The long Fourth of July weekend should be fun, but it also should be safe and sane for grown-ups, kids and pets. Here are a few things to keep in mind.
• The Washington State Department of Natural Resources (DNR) reminds us all to be aware of fire restrictions around the state due to rising fire danger.
Because the weather is warming up and vegetation is quickly drying out, fires can start and spread quickly. Last year, fireworks caused 27 wildfires on the public and private lands DNR protects. Fireworks and incendiary devices, such as exploding targets, are prohibited year-round on lands managed by DNR.
Some safety tips: Before discharging fireworks, check to see if they are allowed in that location. Do not park vehicles in dry, grassy areas as the heat from exhaust systems can ignite the dry grass. Never leave a campfire unattended, and be sure it is completely out before leaving the area. Be sure recreational vehicles have operating spark arresters.
• Fireworks and exploding targets are also illegal in the Okanogan-Wenatchee National Forest.
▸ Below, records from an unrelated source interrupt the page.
| Crystal | Theory | Interfacial energy [J/m^2] |
|---|---|---|
| Hf2Ni on AlAs(001) | ML-r2SCAN | 0.32 |
| CdS (000-1)–ScRh3 interface | ML-r2SCAN | -0.43 |
| Ti5Sn3 on GaP(110) | ML-r2SCAN | -0.26 |
| ZnO (000-1)–Rh2Si interface | ML-r2SCAN | 0.89 |
| CdTe (110)–Y5Sn3 interface | ML-r2SCAN | -0.80 |
| AlP (110)–NbPd3 interface | ML-r2SCAN | 0.65 |
| CaGe on AlGaAs2(110) | ML-r2SCAN | -0.25 |
| Si (111)–NiP3 interface | ML-r2SCAN | 0.57 |
| CdTe (001)–WP2 interface | ML-r2SCAN | 1.52 |
| CdTe (001)–ZrB12 interface | ML-r2SCAN | 1.55 |
| AlAs (001)–Gd3Si5 interface | ML-r2SCAN | 0.11 |
| AlP (110)–IrGe interface | ML-r2SCAN | 0.88 |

Output of a DFT surrogate for possibly hypothetical materials (not first-principles results):

crystal	symmetry	case	theory	remark	result
rhombohedral Sc₂(SO₄)₃ (scandium sulphate)	R3̄c, #167	(011̄2) face, from the bulk band edges	ML-HSE06	-	ionization potential (IP) 9.68 eV
orthorhombic AgNiFeSnO₅	Pca2₁, #29	-	ML-r2SCAN+U and HSE06	-	optical dielectric constant 4.69
silicon (110) with a dimolybdenum carbide overlayer, with Pd segregation	-	-	ML-r²SCAN	-	γ_int 0.78 J m⁻²
monoclinic PdTe₅ (palladium telluride)	P2₁/m, #11	(0 0 1) face	ML-r2SCAN+rVV10	-	electron work function 4.77 eV
double-layer TiTeS	-	-	ML-r2SCAN+rVV10	this method failed a lab check	interlayer separation energy 0.319 J m⁻²
interface of germanium with Ge₀.₂₈₁₂₅Si₀.₇₁₈₇₅, coherently strained to (001)-oriented Si₀.₆₈₇₅Ge₀.₃₁₂₅	-	-	ML-HSE06 + SOC	this method failed a lab check	conduction band lineup (second layer measured from the first layer) -0.35 eV
tetragonal MgSb₂O₆ (magnesium antimonate)	P4₂/mnm, #136	-	ML-r²SCAN	without LO-TO splitting	ω_max(Γ) 801 1/cm
monoclinic Cs₃InF₆ (cesium indium fluoride)	C2/m, #12	-	ML-r2SCAN+rVV10	-	hole mass 9.5 m₀
monoclinic Lu₂GeO₅	C2/c, #15	-	ML-r²SCAN	-	low-frequency dielectric constant 10.9
crystalline HfN on amorphous ZrO2	-	-	ML-r²SCAN	a learned potential made the glass	unrelaxed W_sep 3.24 J m⁻²
orthorhombic ScCo₈Sb₂ (scandium cobalt antimonide)	Immm, #71	-	ML-r²SCAN	-	formation enthalpy -0.01 eV atom⁻¹
Ti2C	P42/mnm	C migration by the vacancy mechanism, path: the easiest	ML-r2SCAN on a learned potential's paths	-	barrier height for migration 3.38 eV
Properties predicted by machine learning for possibly hypothetical materials.

[ML-DFT-r2SCAN] H6CO3N2 in C2/m: C44 = 8 GPa
[ML-DFT-r2SCAN] As4 Hf2 Ni2 Rh2 Zr1 in Pm: C44 = 71 GPa
[ML-DFT-r2SCAN] Co1 O4 Ru1 in P2/c: C44 = 104 GPa
[ML-r2SCAN+rVV10] Ba7 Se5 Ta1 in Cmcm: C44 = 14 GPa
[ML-DFT-r2SCAN] Ga1 Sc8 Zn1 Zr1 in C2/m: C44 = 43 GPa
[ML-r2SCAN+rVV10 and r2SCAN] Ho1 Mn1 P1 S1 in P21/m: C44 = 49 GPa
[ML-DFT-r2SCAN] Cl8 Li3 Pa1 in I4/mmm: C44 = 13 GPa
[ML-DFT-r2SCAN] Cu3Ga in Pm-3m: C44 = 84 GPa
[ML-DFT-r2SCAN] Ge1 Si2 Ta6 in P-62m: C44 = 126 GPa
[ML-DFT-r2SCAN] Pt3 Rh1 Ti2 W2 in P63/mmc: C44 = 92 GPa
[ML-DFT-r2SCAN] Ac1 O2 Sb1 Se1 in Cmcm: C44 = 35 GPa
[ML-DFT-r2SCAN] CaGaH5 in Pnma: C44 = 17 GPa
[ML-r2SCAN+rVV10] Ag1 Bi1 S3 Sn1 in I422: C44 = 13 GPa
[ML-r2SCAN+rVV10] MgSb4Te4 in R3m: C44 = 19 GPa
[ML-r2SCAN+rVV10] Cd1 Cl6 Na4 in P4/mbm: C44 = 15 GPa
[ML-DFT-r2SCAN] Al2 Ba1 Ca1 Ge2 in P-3m1: C44 = 35 GPa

Estimates, from a fitted model

ML-estimated thermal conductivity [W/(cm K)]
Zn4ErGa3O10 is 0.076
Eu0.9Y0.1O0.96 is 0.0222
YCoP is 0.051
SrSe3 is 0.0116
In7S10 is 0.0245
Hf3FFe8 is 0.118
H5PbC3SO6 is 0.0111
GaGe3 is 0.223
SmZn3CrP4 is 0.0261
Li2Pb2Ge2O7 (P-3) is 0.0178
Y0.5Bi0.5Au3O6 (C2/m) is 0.0280
Ge6Br10O7 is 0.0160
Ti4CrS8 is 0.0190
Pb0.92Sn0.08S is 0.0127
Sb0.1Ga0.9SeCl is 0.0114
Cs4Ta6As9S9Se3 is 0.0130
Nd2.964Pb0.036Fe5O12 is 0.0442
KAgTe is 0.0103
Nd3Si2BrO8 is 0.0193
Sc0.13Ga0.87N is 0.165
Co0.5Mn0.5S2 is 0.0473
KSn2As3 (C2/c) is 0.0198
F2Pb0.9Eu0.1 is 0.0098
CaBe0.8Co1.2As2 is 0.120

U.S. Forest Service personnel will be on the lookout for the illegal possession or use of fireworks.
• The Fourth of July, with all its associated noise, can be overwhelming for pets, and even possibly hazardous.
So many pets are frightened and try to escape the sights and sounds of the Fourth of July that animal shelters around the nation report a dramatic increase in lost pets during the holiday.
The Wenatchee Valley Humane Society recommends that you keep your pets away from fireworks; ask your veterinarian for help if your pet is scared by fireworks; protect your pets from the dangers of heat; and make sure your pets are wearing collars and identification tags.